During the convocation we also honor the priests who retired this past year and all the jubilarians celebrating 25, 50 and 60th anniversaries of ordination.  The Presbyteral Council also has a business session in which we are able to bring to the full body of the priests some of the matters that have been on the agenda.  A “best practices” forum was introduced last year and was a big hit, something we plan to repeat this year.  Elections also take place for new members of the Presbyteral Council, the Priests’ Personnel Board and the Priests’ Continuing Education Board.  Last, and certainly least as far as I am concerned, is a quasi-“state of the union” address by the archbishop.  You might say this will be my “lame-duck” presentation.  But I hope to acknowledge some of the fine work done by our priests and share some of my own dreams for the future under the leadership of our new archbishop.

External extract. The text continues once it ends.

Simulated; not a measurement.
{"material": "amorphous Sb₂₀Se₈₀", "family": "selector and phase-change alloys", "design": {"base": "Se", "second": "Sb", "second_percent": 20, "third": null, "third_percent": 0, "fourth": null, "fourth_percent": 0}, "nominal_atomic_percent": {"Sb": 20.0, "Se": 80.0}, "method": "One cell of this glass, which learned potentials quenched from the melt and DFT then relaxed. One cell's values scatter about the glass's. The melts were cooled under a load, which was chosen to bring six trial glasses near their measured densities. So fast a quench leaves more disorder than a real glass has, and the composition may really crystallise or unmix. VASP then calculated the cells in r²SCAN+rVV10 at one k-point, without spin. A cell counts as relaxed if no force is over 0.15 eV/Å. A learned potential proposes how the ions follow a strain or a field, and directions in which it slides are pinned. That can leave one cell's modulus a fifth too high. The moduli are Voigt's averages, an upper bound. Neighbours are counted within 0.4 Å of the sum of their covalent radii but not across four-membered rings, and their means are over the atoms. The mean bond length averages each kind of bond's median. The formation energy is from the elements' crystals and molecules, whose runs had their own cutoff and k-meshes, with no correction. The electrons' responses are plain r²SCAN's. The spectrum is of independent electrons on a finer mesh, with the empty bands raised by HSE06's shift. Tauc's line is fitted where α is 100,000 to 400,000 per cm. The index is at 1550 nm, from that spectrum alone. The index leaves out the defects' absorption, below the Tauc gap or under 0.25 eV in r²SCAN. A nearly gapless cell's index can be a fifth from the others'.", "check_against_measurements": {"summary": "Against measurements on chalcogenide films and glasses, this method's mean error, and its root-mean-square error in a change, were: density 3% low and 4% (32 cases, and 1 with no value); Young's modulus 14% low and 20% (32 cases); index 7% high and 11% (18 cases); dielectric constant κ 4% high and 24% (8 cases, and 2 with no value); Tauc gap 22% low and 29% (27 cases). Over amorphous materials of all sorts, they were 1% high and 2% for 50 bond lengths, and 1% high and 13% for 53 coordination numbers. Between like materials the Tauc gap did no better than predicting no change. There were too few cases to judge dielectric constant κ. No formation energy or thermal conductivity was compared.", "properties": {"density": {"bar": "met", "least_change_taken_as_resolved": "10%"}, "Young's modulus": {"bar": "missed, with an error in a change of 20%, against a bar of 13% and 44% for predicting no change", "least_change_taken_as_resolved": "22%"}, "refractive index": {"bar": "missed, with an error in a change of 11%, against a bar of 3.5% and 22% for predicting no change", "least_change_taken_as_resolved": "13%"}, "mean bond length": {"bar": "missed, with an error in a change of 2.7% among films, against a bar of 2% and 22% for predicting no change", "least_change_taken_as_resolved": "4%"}, "mean coordination number": {"bar": "missed, with an error in a change of 13% (15% among films), against a bar of 10% and 69% for predicting no change", "least_change_taken_as_resolved": "17%"}}, "failed": {"Tauc gap, between like materials": "an error in a change of 29%, against a bar of 9% and 24% for predicting no change"}}, "atoms_in_the_cell": {"Sb": 20, "Se": 80}, "density_g_per_cm3": 4.609, "mean_bond_length_angstrom": 2.518, "formation_energy_ev_per_atom": -0.026, "failures": ["It gave no elastic constants. They came out unstable, which this method's noise can cause."], "structure_from_the_learned_potential": {"cubic_cell_side_angstrom": 14.38, "positions_angstrom": {"Sb": [[3.38, 9.177, 1.381], [4.402, 6.026, 13.667], [6.216, 9.642, 12.841], [11.78, 7.33, 1.667], [7.718, 0.048, 4.114], [7.528, 14.321, 7.869], [7.719, 7.026, 7.821], [5.407, 2.248, 12.834], [13.804, 11.99, 11.452], [6.81, 10.579, 8.65], [7.851, 3.376, 10.245], [1.661, 1.417, 5.839], [13.85, 4.014, 12.712], [7.217, 11.821, 1.722], [7.443, 13.231, 11.524], [1.079, 6.761, 6.253], [7.865, 3.414, 6.334], [2.395, 2.669, 2.07], [9.85, 10.227, 11.225], [0.561, 13.562, 2.177]], "Se": [[2.88, 0.161, 1.624], [10.21, 5.628, 10.616], [4.772, 11.18, 0.463], [13.945, 1.691, 3.621], [8.692, 6.313, 1.401], [12.438, 3.909, 6.098], [13.334, 0.321, 12.949], [0.362, 7.875, 13.472], [0.487, 10.068, 8.52], [10.122, 2.154, 1.361], [14.243, 8.241, 1.35], [9.598, 9.225, 3.645], [5.606, 12.489, 7.428], [7.042, 14.167, 0.556], [8.41, 6.957, 13.504], [4.077, 8.281, 12.266], [8.68, 2.143, 12.609], [11.132, 5.2, 8.492], [3.167, 5.569, 7.22], [0.002, 5.231, 3.333], [10.511, 4.028, 14.3], [5.817, 1.741, 10.186], [9.518, 3.202, 3.328], [11.196, 13.638, 13.024], [2.939, 6.409, 9.448], [6.384, 4.67, 8.039], [9.823, 6.008, 6.588], [0.642, 6.451, 9.836], [7.829, 8.304, 2.452], [5.451, 11.418, 11.041], [13.447, 0.927, 0.894], [1.185, 11.914, 0.174], [12.437, 4.873, 1.014], [8.673, 9.649, 6.708], [14.288, 4.236, 10.121], [2.333, 9.814, 9.935], [6.079, 1.466, 6.317], [6.482, 4.791, 4.415], [3.164, 1.942, 7.973], [6.127, 7.816, 5.916], [13.013, 10.873, 4.977], [12.039, 11.43, 7.02], [0.62, 0.674, 9.989], [3.099, 13.732, 5.035], [7.942, 8.563, 10.83], [3.357, 2.821, 4.528], [6.178, 12.321, 4.014], [12.182, 0.641, 4.772], [11.129, 8.321, 13.329], [12.747, 6.657, 4.207], [10.073, 0.604, 11.453], [9.035, 12.21, 9.562], [5.097, 14.116, 13.415], [1.97, 6.444, 3.826], [9.394, 13.625, 2.212], [1.255, 5.702, 13.571], [0.334, 4.308, 6.757], [6.794, 5.328, 12.868], [4.626, 3.411, 1.09], [8.765, 11.619, 13.18], [13.253, 9.749, 10.19], [9.262, 13.632, 6.025], [1.733, 10.322, 4.623], [1.438, 2.336, 13.3], [3.869, 9.461, 3.947], [2.305, 11.892, 6.252], [13.547, 10.903, 13.951], [12.042, 6.804, 11.8], [4.993, 8.66, 7.805], [2.659, 14.305, 9.005], [10.961, 10.378, 2.009], [3.112, 2.757, 11.682], [5.047, 7.177, 1.528], [2.039, 11.788, 11.228], [13.322, 13.658, 9.292], [11.587, 12.11, 3.443], [9.344, 2.121, 8.603], [12.382, 1.684, 6.874], [7.145, 3.325, 2.732], [10.753, 9.598, 7.764]]}}, "structure_relaxed_by_dft": {"cubic_cell_side_angstrom": 14.664, "positions_angstrom": {"Sb": [[3.421, 9.53, 1.003], [4.899, 6.684, 13.831], [6.642, 10.185, 12.532], [12.38, 7.177, 1.516], [7.397, 13.938, 4.215], [7.523, 0.264, 7.785], [7.146, 6.97, 8.659], [5.872, 2.454, 13.81], [14.228, 12.258, 11.887], [7.128, 11.288, 8.581], [7.845, 3.126, 10.25], [1.897, 0.55, 5.408], [0.202, 3.653, 13.102], [7.012, 11.518, 1.268], [7.309, 14.078, 11.748], [0.247, 6.183, 7.108], [7.979, 3.761, 6.104], [2.165, 2.585, 1.731], [10.238, 11.195, 11.339], [0.589, 13.686, 2.371]], "Se": [[2.649, 0.131, 1.213], [10.004, 6.145, 11.37], [4.526, 11.825, 0.508], [13.443, 1.834, 3.451], [9.044, 6.687, 1.692], [12.929, 2.926, 7.956], [14.062, 14.652, 13.285], [0.523, 7.581, 13.92], [0.526, 10.253, 8.888], [10.409, 2.31, 0.877], [0.276, 7.7, 1.602], [10.474, 9.066, 4.005], [5.763, 13.046, 7.236], [7.399, 14.156, 0.974], [8.768, 7.266, 14.064], [4.878, 8.398, 11.853], [9.115, 1.703, 12.345], [10.483, 5.414, 9.206], [2.688, 6.458, 7.833], [14.189, 4.89, 3.99], [11.116, 4.029, 14.045], [6.047, 1.259, 9.858], [9.935, 3.456, 2.818], [11.765, 14.177, 13.118], [2.446, 6.224, 10.224], [6.383, 4.549, 8.029], [9.548, 6.93, 7.621], [0.24, 6.752, 10.661], [8.463, 8.697, 2.861], [5.604, 11.981, 10.914], [13.373, 0.587, 1.429], [1.02, 11.781, 0.549], [12.99, 4.778, 0.578], [8.722, 10.226, 6.65], [13.774, 4.689, 10.953], [2.283, 9.986, 10.424], [6.289, 1.808, 6.046], [6.787, 4.957, 4.066], [3.335, 1.144, 7.533], [5.954, 8.14, 6.684], [13.307, 11.917, 5.793], [11.787, 12.127, 7.556], [0.601, 0.686, 10.018], [3.598, 13.511, 4.322], [8.365, 9.471, 10.633], [2.694, 2.754, 4.301], [6.879, 11.35, 3.854], [11.709, 1.034, 4.907], [11.111, 9.356, 13.179], [12.291, 6.28, 3.973], [10.939, 0.664, 11.172], [8.947, 13.091, 9.439], [5.141, 0.045, 13.342], [1.191, 6.414, 4.689], [9.285, 14.142, 2.449], [1.806, 5.622, 13.683], [0.494, 3.629, 7.578], [7.233, 5.593, 13.439], [4.659, 3.286, 1.287], [9.004, 12.348, 13.266], [13.514, 10.036, 10.498], [9.222, 13.941, 6.07], [1.723, 10.317, 4.535], [2.397, 2.341, 12.26], [3.5, 9.105, 3.579], [2.917, 11.851, 5.852], [13.741, 10.926, 14.233], [11.917, 7.46, 12.051], [5.041, 9.601, 8.253], [2.503, 14.25, 9.077], [11.907, 10.403, 2.69], [4.346, 3.657, 12.013], [5.641, 8.14, 1.184], [2.16, 12.042, 11.582], [13.588, 13.789, 9.668], [12.011, 12.449, 3.868], [9.418, 2.064, 8.5], [12.93, 0.815, 6.909], [7.541, 3.17, 2.755], [10.713, 10.049, 7.838]]}}, "run_times": ["melt and quench on a learned NEP in LAMMPS, and an anneal on PET-MAD-S 1.6, 6 runs (100 atoms): 1,118 to 1,157 s each on 4 vCPUs (AMD EPYC).", "r²SCAN+rVV10 relaxation in VASP, 6 runs (100 atoms): 1,030 to 1,929 s each on 16 vCPUs (AMD EPYC, Intel Xeon).", "r²SCAN response to a field in VASP, 3 runs (100 atoms): 2,353 to 4,816 s each on 16 vCPUs (AMD EPYC).", "r²SCAN+rVV10 force constants in VASP, 3 runs (100 atoms): 461 to 782 s each on 16 vCPUs (AMD EPYC, Intel Xeon).", "r²SCAN+rVV10 elastic constants in VASP, 5 runs (100 atoms): 783 to 1,326 s each on 16 vCPUs (AMD EPYC, Intel Xeon).", "HSE06 levels in VASP, 4 runs (100 atoms): 154 to 1,240 s each on 16 vCPUs (AMD EPYC).", "r²SCAN optical spectrum in VASP, 4 runs (100 atoms): 406 to 782 s each on 16 vCPUs (AMD EPYC, Intel Xeon).", "r²SCAN response to a field in VASP, with no result: 93 s on 16 vCPUs (AMD EPYC).", "r²SCAN+rVV10 elastic constants in VASP, with no result: 1,143 s on 16 vCPUs (AMD EPYC)."]}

Certainly the past several weeks have not been the easiest for our priests.  All the publicity about the arrest of Father Angel Perez because of the accusation of child sexual abuse has certainly made life challenging, awkward and downright discouraging for so many of our priests.  Many of the laity are still angry and confused and so are some of the priests.  Father Perez is our brother and friend and naturally we care about him and pray for him.  But the greater concern is for the victim, his family and all families affected with similar acts of abusive behavior.  Thanks be to God, most Catholics understand that the sin of one man is exactly that – the sin of one man.  Unfortunately this incident once again gives greater credence to those who want to denigrate the value of religion in general and Catholicism in particular and likewise mute the voice of the church on significant social issues in the public domain.

But, the priests of this archdiocese are a resilient and resourceful group.  We were all uplifted by the ordination of ten new men to join the presbyterate this past June.  We continue to fret about the loss every year of more and more religious priests from our corps of pastoral ministers.  But we are also very grateful that in recent years reinforcements have arrived from the Missionaries of the Holy Spirit, the St. John Society and the Domus Dei Society.  This year too the Franciscans were willing to take over a second parish, St. John the Baptist in Milwaukie, in addition to Ascension Church here in Portland.  The Dominicans have also been generous in giving another priest to work in parish ministry in Eugene.  The Apostles of Jesus, who had ministered almost exclusively in the Providence Health Care System, also are looking for more ways to be involved in pastoral ministry here.  Two more Holy Spirit priests also came to work in the diocese this past year.  But, in spite of it all, we were still shorthanded this summer and are struggling now to fill the void which has been created by the loss of the pastor in Woodburn.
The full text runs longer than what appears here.